Stone Tools: Oldest Yet Discovered Challenge Early Human History
Stone tools recently discovered in the desert badlands of northwestern Kenya are the oldest yet discovered, dating back 3.3 million years, and now they are challenging our long-held notion of early human history.
That's at least according to new research published in the journal Nature, which details how these artifacts, which push the known date of such tools back by 700,000 years, may not have actually been created by one of our close human ancestors. Rather, this discovery provides the first evidence that an even earlier group of proto-humans may have been smart enough to bang two rocks together to create sharp-edged tools.
"The whole site's surprising, it just rewrites the book on a lot of things that we thought were true," co-author and geologist Chris Lepre, of the Lamont-Doherty Earth Observatory and Rutgers University, said in a statement.
The tools "shed light on an unexpected and previously unknown period of hominin behavior and can tell us a lot about cognitive development in our ancestors that we can't understand from fossils alone," added lead author Sonia Harmand.

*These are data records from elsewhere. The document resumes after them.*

Output of a DFT surrogate for real and hypothetical materials (not simulated directly).

With ML-DFT-r2SCAN, we obtain for Ga<sub>3</sub>NiY<sub>2</sub> (Cm, monoclinic) an absorptive part of the interband relative permittivity at 1.25 eV of 26.1.
Calculations on Ca2IrRuS6 (P4/mmm) with ML-DFT-r2SCAN yield an absorptive part of the interband relative permittivity at 1.25 eV of 6.4.
Calculations on Ba<sub>2</sub>Ge<sub>3</sub>Pt (Fmmm, orthorhombic) with ML-DFT-r2SCAN yield an absorptive part of the interband relative permittivity at 1.25 eV of 14.9.
With ML-DFT-r2SCAN, we obtain for Ca<sub>2</sub>Sr (I4/mmm, tetragonal) an absorptive part of the interband relative permittivity at 1.25 eV of 12.7.
Calculations on SrRhCu2 (R-3m) with ML-DFT-r2SCAN yield an absorptive part of the interband relative permittivity at 1.25 eV of 18.8.
Calculations on Ti2Rh3 (I4/mmm) with ML-DFT-r2SCAN yield an absorptive part of the interband relative permittivity at 1.25 eV of 26.2.
Calculations on GaIrZr (Pnma, orthorhombic) with ML-DFT-r2SCAN yield an absorptive part of the interband relative permittivity at 1.25 eV of 27.2.
With ML-DFT-r2SCAN, we obtain for AuLuSc<sub>2</sub>Te (P4/mmm, tetragonal) an absorptive part of the interband relative permittivity at 1.25 eV of 20.0.
With ML-DFT-r2SCAN, we obtain for Sc10Ge4Se4S (C2/m) an absorptive part of the interband relative permittivity at 1.25 eV of 11.5.
With ML-DFT-r2SCAN, we obtain for Ba<sub>2</sub>RuZr<sub>2</sub> (I4/mmm, tetragonal) an absorptive part of the interband relative permittivity at 1.25 eV of 21.4.
Calculations on Mg<sub>6</sub>Sr<sub>2</sub>Zn<sub>3</sub> (P-62m, hexagonal) with ML-DFT-r2SCAN yield an absorptive part of the interband relative permittivity at 1.25 eV of 20.8.
Calculations on CuNi<sub>8</sub>PdSn<sub>8</sub> (P-6m2, hexagonal) with ML-DFT-r2SCAN yield an absorptive part of the interband relative permittivity at 1.25 eV of 23.7.
Calculations on LaAgRh (Imm2) with ML-DFT-r2SCAN yield an absorptive part of the interband relative permittivity at 1.25 eV of 24.1.
With ML-DFT-r2SCAN, we obtain for B<sub>6</sub>LaRh<sub>12</sub> (R-3m, rhombohedral) an absorptive part of the interband relative permittivity at 1.25 eV of 35.0.
Calculations on Sc<sub>5</sub>YZn<sub>6</sub> (Immm, orthorhombic) with ML-DFT-r2SCAN yield an absorptive part of the interband relative permittivity at 1.25 eV of 14.3.
Calculations on Ca<sub>2</sub>Ga<sub>3</sub>Sr (Cmmm, orthorhombic) with ML-DFT-r2SCAN yield an absorptive part of the interband relative permittivity at 1.25 eV of 18.2.
With ML-DFT-r2SCAN, we obtain for Au<sub>5</sub>Cr<sub>3</sub>Fe<sub>2</sub>Ti<sub>2</sub>V<sub>2</sub> (P4mm, tetragonal) an absorptive part of the interband relative permittivity at 1.25 eV of 32.2.
Calculations on GaIrSc (Pnma, orthorhombic) with ML-DFT-r2SCAN yield an absorptive part of the interband relative permittivity at 1.25 eV of 26.5.
With ML-DFT-r2SCAN, we obtain for CrN<sub>2</sub>Th (Pmmn, orthorhombic) an absorptive part of the interband relative permittivity at 1.25 eV of 9.8.
With ML-DFT-r2SCAN, we obtain for Ag<sub>5</sub>As<sub>4</sub>Sc<sub>4</sub> (R3m, rhombohedral) an absorptive part of the interband relative permittivity at 1.25 eV of 15.2.
With ML-DFT-r2SCAN, we obtain for In<sub>2</sub>LuNi<sub>10</sub>Y<sub>3</sub> (Cmcm, orthorhombic) an absorptive part of the interband relative permittivity at 1.25 eV of 36.7.
With ML-DFT-r2SCAN, we obtain for AlGaHf<sub>2</sub>P<sub>4</sub>Rh<sub>10</sub> (R3m, rhombohedral) an absorptive part of the interband relative permittivity at 1.25 eV of 27.9.
With ML-DFT-r2SCAN, we obtain for MoCr3Cu2C2 (P3m1) an absorptive part of the interband relative permittivity at 1.25 eV of 37.0.
With ML-DFT-r2SCAN, we obtain for NbNiO3 (P21/m) an absorptive part of the interband relative permittivity at 1.25 eV of 4.32.
With ML-DFT-r2SCAN, we obtain for AuCoCr<sub>2</sub> (F-43m, cubic) an absorptive part of the interband relative permittivity at 1.25 eV of 27.0.
With ML-DFT-r2SCAN, we obtain for B<sub>8</sub>BaCa<sub>3</sub>Co<sub>4</sub>Ni<sub>4</sub> (I-4m2, tetragonal) an absorptive part of the interband relative permittivity at 1.25 eV of 23.2.
Calculations on Co<sub>4</sub>MgNRu<sub>2</sub> (P4/mmm, tetragonal) with ML-DFT-r2SCAN yield an absorptive part of the interband relative permittivity at 1.25 eV of 42.7.
Calculations on AsFe<sub>4</sub>GeTe<sub>4</sub> (C2, monoclinic) with ML-r2SCAN+rVV10 yield an absorptive part of the interband relative permittivity at 1.25 eV of 17.6.
With ML-DFT-r2SCAN, we obtain for AgCuGa (P6<sub>3</sub>mc, hexagonal) an absorptive part of the interband relative permittivity at 1.25 eV of 21.0.
Calculations on CuIrZn<sub>6</sub> (Pmm2, orthorhombic) with ML-DFT-r2SCAN yield an absorptive part of the interband relative permittivity at 1.25 eV of 29.4.
With ML-DFT-r2SCAN, we obtain for CoCr<sub>3</sub>Ni<sub>10</sub>Sb<sub>13</sub> (Immm, orthorhombic) an absorptive part of the interband relative permittivity at 1.25 eV of 27.9.
With ML-r2SCAN+rVV10, we obtain for BiGa<sub>2</sub>Sb (R-3m, rhombohedral) an absorptive part of the interband relative permittivity at 1.25 eV of 41.5.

Estimates from a network trained on simulations for materials that may not exist (not calculations)

Ag2Mn(AsO4)2 (P-1) / ML-r2SCAN+U shifted to the HSE06 gap / Δn at 589 nm: 0.12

Estimates from a network trained on simulations for possibly hypothetical materials.

ML-DFT-r2SCAN run on Zn2Ge2SbAs3 in C2 finished: mean electron mass = 0.054 m_e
Machine-learning estimates:

[ML-HSE06] CaMn₃Br₈ (space group #166): estimated direct gap Eg^dir = 4.5 eV
[ML-r2SCAN] Ti₅Ni₄Au (space group #123): elastic modulus (E) = 138 GPa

ML estimates for possibly hypothetical materials:

cubic Li2Se(111) covered by trigonal MgBr2(0001) by ML-r2SCAN+rVV10 (remark: this method failed a lab check) => work of interfacial separation 0.20 J/m²
orthorhombic Sr2Ta2O7(010) covered by face-centered cubic Au(111), coincidence cell 2 by ML-r2SCAN+rVV10 (remark: this method failed a lab check) => work of interfacial separation 0.61 J/m²
orthorhombic Cu2ZnSiS4(010) covered by face-centered cubic Au(111) by ML-r2SCAN+rVV10 (remark: this method failed a lab check) => work of interfacial separation 0.82 J/m²
rhombohedral RbNdO2(10-14) covered by orthorhombic GeSe(100) by ML-r2SCAN+rVV10 (remark: this method failed a lab check) => work of interfacial separation 0.65 J/m²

Estimates, from a fitted model

# ML-estimated energy gap [electron-volts]; ML-estimated Debye temperature [K]; ML-estimated enthalpy of formation ΔH_f [eV per atom]; ML-estimated bulk modulus B [GPa]
monoclinic manganese zinc oxide (MnZn2O2) (No. 15) | 2.06 360 -1.52 104
Cu2GeSe2.79S0.21 | 0.98 250 -0.30 65
Rb3MoO4Br | 4.38 190 -2.13 22.3
bismuth magnesium cobalt oxide (BiMg0.11Co0.89O3) | 1.74 310 -1.33 94
Dy4GaSb0.85Lu0.15Se9 | 1.50 230 -1.58 61
CsSb2.4Bi0.6Se5 | 0.95 160 -0.48 24.5
Sr0.9Eu0.1YCuTe3 | 1.35 190 -1.37 40.3
Ge0.18Pb0.82Se | 0.28 170 -0.45 47.5
Al4CdP4S (R3m) | 2.37 420 -0.80 80
NdAs2IO9 | 4.29 320 -1.77 62
Sr2MnCdMoO8 | 2.04 370 -2.39 106
copper indium iron sulfide (CuInFeS3) | 1.41 260 -0.61 63
Na2MgGeSe4 | 2.63 220 -1.03 29.2
SrInCuSe3 | 1.80 210 -1.12 44.5
SrS2Pb | 1.95 240 -1.46 51
orthorhombic Cu2V2O6.58S0.42 (No. 43) | 1.19 440 -1.80 116
cubic InAs0.79Sb0.21 (No. 216) | 0.22 230 -0.25 57
monoclinic Ho0.9Tb0.1BO3 (No. 15) | 6.71 510 -3.44 169
Sb2Nb3Te16Ag11 | 0.90 140 -0.23 22.6
rhombohedral Na2ZrTeO6 (No. 146) | 3.65 560 -2.31 130
KY(Te2O5)2 (P42/nbc) | 3.74 250 -1.75 34.7
gold thulium oxide (AuTmO2) | 3.42 250 -2.47 133
thallium lead tin selenide (Tl4Pb0.75Sn0.25Se3) | 0.40 130 -0.38 31.3
monoclinic AlAs2.8P0.2Br3N3Cl6 (No. 11) | 3.07 150 -0.58 11.1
Learned estimates of DFT results for known or invented materials (not simulated directly)

ML-r²SCAN run on TiGe39C40 (space group Cm), (111) surface finished: IP = 5.25 eV
ML-r²SCAN run on YSnTaO6(021) slab (space group P2/m) finished: IP = 7.06 eV
ML-r2SCAN+U run on Sn3PbO8 (space group P63mc), (10-10) surface finished: IP = 7.43 eV
ML-r2SCAN+rVV10 run on K2MgH4 (space group P-31m), (2-1-11) surface finished: IP = 4.15 eV
ML-r2SCAN+rVV10 run on ZnSe2S5(001) slab (space group Pbcn) finished: IP = 5.64 eV
ML-r2SCAN+rVV10 run on Mg2Al2Se2S3(10-11) slab (space group P-3m1) finished: IP = 5.77 eV
ML-r2SCAN+rVV10 run on MgCdTe2(02-21) slab (space group R32) finished: IP = 5.69 eV
ML-r²SCAN run on BaNaZn3GeBrN4 (space group P-1), (100) surface finished: IP = 3.94 eV
ML-r2SCAN+U+rVV10 run on USb2S6 (space group C2/m), (40-1) surface finished: IP = 5.90 eV
ML-r²SCAN run on stannite-type Cu2CdSnTe4(001) slab finished: IP = 4.90 eV
ML-r²SCAN run on C14H12BrNO4(001) slab (space group C2) finished: IP = 5.51 eV
ML-r²SCAN run on Cd(SH)2(010) slab (space group Fdd2) finished: IP = 6.33 eV
ML-r²SCAN run on La3O4Br(110) slab (space group Cmcm) finished: IP = 5.19 eV
ML-r2SCAN+U run on ZnTi2O4 (space group Fd-3m), (100) surface finished: IP = 3.56 eV
ML-r²SCAN run on Tl4VAs3O16(11-1) slab (space group P21/c) finished: IP = 7.65 eV
ML-r²SCAN run on Rb3LiGe4(010) slab (space group Pnma) finished: IP = 2.33 eV
ML-r2SCAN+rVV10 run on Mg2CdZnTe4(100) slab (space group P-42m) finished: IP = 5.86 eV
ML-r2SCAN+U run on TiO2 (space group P21/c), (010) surface finished: IP = 8.01 eV
ML-r²SCAN run on Sr2Ac2O5(100) slab (space group Pnma) finished: IP = 3.74 eV
ML-r2SCAN+rVV10 run on K2HgCd2Te4 (space group I222), (010) surface finished: IP = 4.99 eV
ML-r²SCAN run on Sc2(CN2)3 (space group R-3c), (01-12) surface finished: IP = 6.72 eV
ML-r²SCAN run on Nd2Ti3O9(10-10) slab (space group P-3c1) (remark: 4f levels left out) finished: IP = 6.68 eV
ML-r²SCAN run on Sr2Sc2O5 (space group Immm), (112) surface finished: IP = 4.69 eV
ML-r²SCAN run on Zn2SiTe4(100) slab (space group I-4) finished: IP = 5.20 eV
ML-r²SCAN run on BaSc2S4 (space group Pnma), (201) surface finished: IP = 5.42 eV
ML-r2SCAN+rVV10 run on CsScSe(CN2) (space group P4/nmm), (001) surface finished: IP = 2.82 eV
ML-r²SCAN run on NaAgC2 (space group P4/mmm), (105) surface finished: IP = 4.83 eV
ML-r²SCAN run on SrNd2CuO5(101) slab (space group P4/mbm) (remark: 4f levels left out) finished: IP = 4.01 eV
ML-r2SCAN+rVV10 run on AgCa2InS4(001) slab (space group I-42m) finished: IP = 6.06 eV
ML-r2SCAN+rVV10 run on Y6MgSi2Se14(0001) slab (space group P3) finished: IP = 5.73 eV
ML-r²SCAN run on KGeOP(010) slab (space group Pca21) finished: IP = 3.18 eV
ML-r²SCAN run on CsSmO2(10-14) slab (space group R-3m) (remark: 4f levels left out) finished: IP = 3.39 eV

Hominins are a group of species that includes modern humans (Homo sapiens) and our closest evolutionary ancestors. It has long been believed that our relatives in the genus Homo were the first to craft stone tools, but now it appears that other, earlier species of hominin - the equivalent of distant cousins - may have been the brains behind the operation.
Although the toolmakers' identity remains unknown, the researchers suspect the hominin Kenyanthropus platytops could be the culprit. Back in 1999, the skull of a 3.3-million-year-old K. platyops was found about a kilometer from the Kenyan tool site, along with a tooth and piece of skull bone only a few hundred meters away. (Scroll to read on...)
However, the family tree of modern humans is complex, and scientists have yet to figure out exactly how K. platyops relates to other hominin species. What they do know is that Kenyanthropus predates the earliest known Homo species by roughly half a million years, and could have made the tools. Also, another species from the same era, such as Australopithecus afarensis or an as-yet undiscovered early type of Homo, could be the toolmakers.
Regardless, the tools mark "a new beginning to the known archaeological record," the researchers wrote in their study.
So what were these stone tools used for anyhow?
While anthropologists thought human ancestors banged rocks together to make sharp-edged stones - better for cutting meat off animal carcasses - the size and markings of the newly discovered tools "suggest they were doing something different as well, especially if they were in a more wooded environment with access to various plant resources," said paper co-author Jason Lewis of the Turkana Basin Institute and Rutgers.
The researchers think the tools could have been used for breaking open nuts or tubers, bashing open dead logs to get at insects inside, or something else entirely.
"The capabilities of our ancestors and the environmental forces leading to early stone technology are a great scientific mystery," added Richard Potts, director of the Human Origins Program at the Smithsonian's National Museum of Natural History, who was not involved in the research. The newly dated tools "begin to lift the veil on that mystery, at an earlier time than expected," he said.